* Task brief: A single figure is required: the number of lines below that contain "closest".

[Stored data]
◇ ◇ ◇ ◇

Simulation summary

RPBE//rev-vdW-DF2 gives the surface reaction CH3NH2_ads → CH3NH_ads + H_ads on CoAl(110), Al/Co termination (remark: not checked against measurements) a Δ_rE for separately adsorbed species of -0.12 eV. PBE0-D3(BJ) on r2SCAN+rVV10 geometries predicts that the reaction Ta-N + H2O → Ta-OH + H-N of one molecule with one Ta-N bond in amorphous Ta3N5 (at one 2.09 Å bond picked as typical, with the attacked Ta bonded to 5 N, and the leaving N to 4 Ta at angles of 97°, 99° and 148° to the bond) (remark: not checked against measurements; a learned potential made the glass; other bonds change too; the search is unsure in glasses with a metal) has a ΔE(free molecule + empty glass → pre-reaction complex) of -0.60 eV.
## C16H8Br4I3S12 (P-1)
r2SCAN+rVV10 results
closest C–H contact distance: 1.09 angstrom
smallest carbon–carbon separation d_min: 1.34 angstrom
closest C–S contact distance: 1.73 angstrom
closest C–Br contact distance: 1.86 angstrom
smallest iodine–iodine separation d_min: 2.92 angstrom

## Sr3Ga4Ge2 (C2/m)
r²SCAN results
real part of the dielectric function at 633 nm: 15
ε2 at 633 nm: 15

## U2Re3Si5 (P4/mnc)
r²SCAN results
closest Re–Si contact distance: 2.47 angstrom
closest U–Si contact distance: 2.91 angstrom

## HfTi2Sn (Cmcm)
r²SCAN results
number of electrons in occupied 5p states per Sn atom: 3.2
occupied Sn 5p band center relative to the Fermi level: -3.05 eV

## Tl2UO4 (I4/mmm)
r²SCAN results
basal-plane hole effective mass: 1.5 m0
hole effective mass along the c axis: 0.30 m0

## Na3Zn2O4 (Pnnm)
r²SCAN results
volume per atom: 12 A^3/atom

## K2NaGaSb2 (Ibam)
r2SCAN+rVV10 shifted to the HSE06 gap results
long-wavelength limit of the optical refractive index n∞: 2.85
high-frequency relative permittivity: 8.15
index of refraction at 589 nm: 3.47
optical anisotropy Δn in the long-wavelength limit: 0.256
birefringence at a wavelength of 589 nm: 0.522
energy at which direct absorption first reaches 1 per micrometre: 1.59 eV

## Y2AuGa (P21/m)
r²SCAN results
volume per atom: 24 A^3/atom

Task: estimate the r2SCAN meta-GGA result for rhombohedral La₄YMg₂ (space group R-3m).
Answer: elastic stiffness C11 55.5 GPa, elastic stiffness C12 25.9 GPa, elastic stiffness C13 15.0 GPa, elastic stiffness C33 73.2 GPa, elastic stiffness C44 14.7 GPa and elastic stiffness C14 8.1 GPa

Task: estimate the r2SCAN meta-GGA result for Cu6ZnAl5 (space group Immm).
Answer: elastic stiffness C11 244 GPa, elastic stiffness C12 133 GPa, elastic stiffness C13 34.9 GPa, elastic stiffness C22 138 GPa, elastic stiffness C23 129 GPa and elastic stiffness C33 249 GPa

Q: What does r²SCAN+rVV10 give for AgIO3 (space group Pbca)?
A: The elastic stiffness C44 is 14.3 GPa, the elastic stiffness C55 is 26.5 GPa and the elastic stiffness C66 is 11.2 GPa.

Task: estimate the r²SCAN+rVV10 result for monoclinic cesium uranyl bromide (Cs₂UO₂Br₄) (space group P2₁/c).
Answer: elastic stiffness C44 8.2 GPa, elastic stiffness C55 6.3 GPa, elastic stiffness C66 4.2 GPa, elastic stiffness C15 0.3 GPa, elastic stiffness C25 0.6 GPa and elastic stiffness C35 0.1 GPa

crystal	case	method	remark	²H quadrupolar coupling constant (C_Q) [MHz]	electric-field-gradient (EFG) asymmetry η
a-InGaZnO₄ (low density, 5.53 g/cc)	H atom (neighbours Ga at 1.66 Å (which has 3 O), In at 1.92 Å (5 O); nearest O at 2.65 and 2.83 Å) at an O vacancy holding one H (charge +1; as H on metal; the missing O was bonded to 2 In and 1 Ga; nearest metals Ga at 2.0 Å, In at 2.1 Å, In at 2.7 Å, Ga at 3.0 Å and Zn at 3.3 Å)	HSE06 on r2SCAN geometries	such values missed their lab check, which had only other elements; a learned potential made the glass	0.068	0.37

Calculated properties

r2SCAN meta-GGA run on CdNi4Ti (space group F-43m) finished: theoretical band-gap energy = 0.00 eV
r2SCAN meta-GGA run on B8ClHfN2Sc6 (space group R3m) finished: theoretical band-gap energy = 0.00 eV
GW (G0W0 from r²SCAN) run on Mg6Zn7SnTe7Se7 (space group R3), start: r²SCAN finished: theoretical band-gap energy = 2.72 eV
HSE06 hybrid DFT run on C20GeSi19 (space group Pm) finished: theoretical band-gap energy = 3.11 eV
HSE06 hybrid DFT run on Br6MgPd (space group P-31c) finished: theoretical band-gap energy = 2.02 eV
HSE06 hybrid DFT run on MgN2O2PY (space group Pnma) finished: theoretical band-gap energy = 4.53 eV
r2SCAN meta-GGA run on ScSiTi (space group P4/nmm) finished: theoretical band-gap energy = 0.00 eV
HSE06 hybrid DFT run on AlCa2NbO6 (space group R-3) finished: theoretical band-gap energy = 5.03 eV
HSE06 hybrid DFT run on Al3O3(BO3) (space group Pm) finished: theoretical band-gap energy = 6.24 eV
an optimally tuned hybrid with spin-orbit coupling run on cristobalite-type BAsO4 (space group I-4) finished: theoretical band-gap energy = 8.62 eV
G0W0 with spin-orbit coupling run on CaF4O4TeY4 (space group P4/mmm) finished: theoretical band-gap energy = 2.49 eV
r²SCAN+rVV10 run on GeHfSb6Te12 (space group P3m1) finished: theoretical band-gap energy = 0.90 eV
HSE06 hybrid DFT run on Al3BC (space group P3m1) finished: theoretical band-gap energy = 0.00 eV
r2SCAN meta-GGA run on zinc metaborate (space group R-3) finished: theoretical band-gap energy = 5.60 eV
HSE06+D3 run on Bi4In7S18Tl (space group Pm) finished: theoretical band-gap energy = 2.14 eV
HSE06 hybrid DFT run on As4MgSc4Te (space group P4/nmm) finished: theoretical band-gap energy = 0.00 eV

DFT results

At the r²SCAN level, Nb2V5Cu3 (Amm2) shows a magnetic moment of 0.04 μB/atom. According to r²SCAN, lanthanum monofluoride (P42/mmc) has a magnetic moment of 0.15 μB/atom. According to r²SCAN+U, BaMgVF6 (P-31m) has a magnetic moment of 0.00 μB/atom. At the r²SCAN+rVV10 level, magnesium telluride (P4/nmm) shows a magnetic moment of 0.00 μB/atom. According to r²SCAN+rVV10, Li25CaBi9 (P63/mcm) has a magnetic moment of 0.00 μB/atom. According to r²SCAN, Zr3PtB3 (Cmcm) (remark: the magnetic order is undecided) has a magnetic moment of 0.01 μB/atom. At the r²SCAN level, DyZr3N2 (I4/mmm) (remark: 4f moments left out) shows a magnetic moment of 0.00 μB/atom. At the r²SCAN+U level, NiSiO4 (Cm) shows a magnetic moment of 0.14 μB/atom.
Simulation summary

Compound, Space group, Case, Theory, Remark, Result, lab value
KMoO4, I41/a, -, DFT-PBE, doubtful, mean density of states in a window of roughly ±0.4 eV centred on EF 0.813 states/eV per atom, -
intermetallic ScZn5, P6/mmm, fixed ScNi5 cell, DFT-PBEsol, -, mean density of states in a window of roughly ±0.2 eV centred on EF 0.336 states/eV per atom, -
FeMnAs, P42/nmc, on the lattice of LiMnAs, BLYP, -, net spin moment 0.92 Bohr magnetons per atom, -
AsBrPbSr, Pmm2, pressurized to 1.5 GPa, PBE+D3, doubtful: it relaxed to a cell whose proportions differ from the given one's by over 8%, mean atomic volume 40.2 Å³ per atom, -
InAlN2, Cm, +0.8% biaxial strain in the (001) plane, DFT-PBEsol, -, mean atomic volume 12.9 Å³ per atom, -
MnP-type NiSi, -, under uniaxial strain of -1.2% in the [001] direction, CHGNet 0.3.0 (machine-learned potential), without LO-TO splitting, highest Γ-point phonon frequency 316 cm⁻¹, "NiSi (Pnma): highest zone-centre phonon = 398 cm⁻¹ (film, Raman scattering at room temperature)"
In4P3Sb, P-43m, -, DFT-PBE, -, heat of formation -0.17 eV/atom, -
ZrTa2HfN4 (zirconium tantalum hafnium nitride), Cmmm, pressurized to 3 GPa, DFT-PBE, -, mean atomic volume 11.2 Å³ per atom, -
GeHfN8Si4, Pm, ε_biax = +2.4% in the (001) plane, HSE06@PBE, -, theoretical Eg 4.32 eV, -
MnFe2Pd4Ni5, Pmm2, +2% biaxial strain in the (001) plane, DFT-PBEsol, -, d_max from Ni to its first coordination shell 2.679 Å; ε⊥ (normal to the (001) plane) -2.293 %, -
Ca2InSb (calcium indium antimonide), Amm2, -, DFT (LDA), -, heat of formation -0.78 eV/atom, -
τ-AlMn, -, -, DFT-PBEsol, -, net spin moment 1.13 Bohr magnetons per atom, -
Nb5N6 (niobium nitride), P63/mcm, -, DFT (LDA), -, mean atomic volume 10.7 Å³ per atom, volume = 11.02 Å³/atom (diffraction)
HgZn3S3Te, Cm, -0.75% uniaxial strain along [001], DFT-r2SCAN, -, E_strained − E_unstrained 0.235 meV atom⁻¹; axial stress under uniaxial loading (tensile positive) -0.438 GPa, -
hexagonal InNi2, -, -, DFT-PBEsol, -, mean atomic volume 13.5 Å³ per atom, volume = 13.56 Å³/atom (diffraction)
Mg2SSe, Ima2, -, PET-OMat-S (machine-learned potential), -, mean atomic volume 25.0 Å³ per atom, -
CsCl-type LiPd, -, ε_biax = +2% in the (001) plane, DFT-r2SCAN, without LO-TO splitting, highest Γ-point phonon frequency 378 cm⁻¹, -
MoS2Se2W, Pm, under uniaxial strain of +1.5% in the [100] direction, PBE+D3(BJ), -, d_max from W to its first coordination shell 2.537 Å; mean transverse strain ε_trans -0.319 %, -
Ge6Si5Sn, P3m1, ε_biax = -3% in the (0001) plane, DFT-PBEsol, -, mean atomic volume 21.4 Å³ per atom, -
LaTe3 (lanthanum telluride), Cmcm, under uniaxial strain of +2% in the [010] direction, LAK, -, mean density of states in a window of roughly ±0.2 eV centred on EF 0.185 states/eV per atom, -
rutile F2Mg, P42/mnm, ε_biax = +0.5% in the (001) plane, DFT-PBEsol, -, static dielectric constant ε0 5.3, unstrained F2Mg (P42/mnm): static permittivity = 5.1
ScN (scandium nitride), P63/mmc, pressurized to 10 GPa, PET-OMAD-S (machine-learned potential), -, mean atomic volume 12.4 Å³ per atom, ScN (Fm-3m) at ambient pressure: volume = 11.39 Å³/atom (diffraction)
Na4O8SSe, F222, "-3.6% uniaxial deformation along [100], cell otherwise fixed", r2SCAN+D3(BJ), -, E_strained − E_unstrained 5.134 meV atom⁻¹; axial stress under uniaxial loading (tensile positive) -3.735 GPa, -
CdF2 (cadmium fluoride), -, "two-dimensional crystal, +2% in-plane biaxial strain", PW91, -, electron affinity χ 4.92 eV, -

According to MS-PBEl, a neutral sulfur vacancy (VS) in Hf₃SSe₃Te₂ in No. 156 (36-atom simulation cell) has a N(E) within ~0.4 eV of EF of 0.307 states/eV per atom.
According to GGA-PBEsol, bismuth at the platinum position (BiPt) (site 2 of 2) in ZrTa₂Pt₂Se₁₀ in No. 156 (1 out of 6) has a N(E) within ~0.4 eV of EF of 0.366 states/eV per atom.
According to HISS, a neutral S vacancy (site 4 of 6) in Ta3WS6Te2 in P1 (24-atom cell) has a N(E) within ~0.4 eV of EF of 0.356 states/eV per atom.
According to r²SCAN+SOC, iridium at the tin position (IrSn) in A15 Mo₃Sn in No. 223 (1 out of 8) has a N(E) within ~0.4 eV of EF of 0.599 states/eV per atom.
At the GGA-PBEsol level, a neutral vanadium vacancy (Vac_V) in Ta₂VRu₅ in No. 55 (32-atom simulation cell) shows a N(E) within ~0.4 eV of EF of 0.686 states/eV per atom.
According to SOGGA11, ScZr₄Ni₅Sn₅ in No. 160 has a N(E) within ~0.4 eV of EF of 0.548 states/eV per atom.
At the GGA-PBEsol level, IrNi5 in Amm2 shows a N(E) within ~0.4 eV of EF of 1.631 states/eV per atom, a spin polarization around the Fermi energy of -43.82 % and a largest local magnetic moment (spin contribution) of 0.750 Bohr magnetons.
At the GGA-PBEsol level, ordered EuSe₀.₅S₁.₅ in No. 44 shows a N(E) within ~0.4 eV of EF of 1.503 states/eV per atom, a spin polarization around the Fermi energy of 93.85 %, a largest local magnetic moment (spin contribution) of 6.241 Bohr magnetons and an energy of mixing ΔE_mix (reference states: EuSe₂ and EuS₂, both in space group Immm) of -10.16 meV atom⁻¹.
At the r²SCAN level, a neutral tungsten vacancy (Vac_W) (site 1 of 3) in VWN₂ in No. 156 (48-atom simulation cell) shows a N(E) within ~0.4 eV of EF of 0.375 states/eV per atom.
At the r²SCAN level, gallium at the carbon position (GaC) in B₆C in No. 166 (25% Ga doping) (remark: doubtful: the average over energy may be far from the value at the Fermi level itself, and can even change the other way) shows a N(E) within ~0.4 eV of EF of 0.131 states/eV per atom.
According to r²SCAN, a neutral gold vacancy (VAu) in Hf₂ZrIrAu₂Al₃ in No. 38 (36-atom simulation cell) has a N(E) within ~0.4 eV of EF of 0.514 states/eV per atom.
At the GGA-PBEsol level, Cd substituting for Ga in VRh3Ga2 in P4/mmm (1 in 8) shows a N(E) within ~0.4 eV of EF of 0.617 states/eV per atom.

◇ ◇ ◇ ◇

* Reply: 5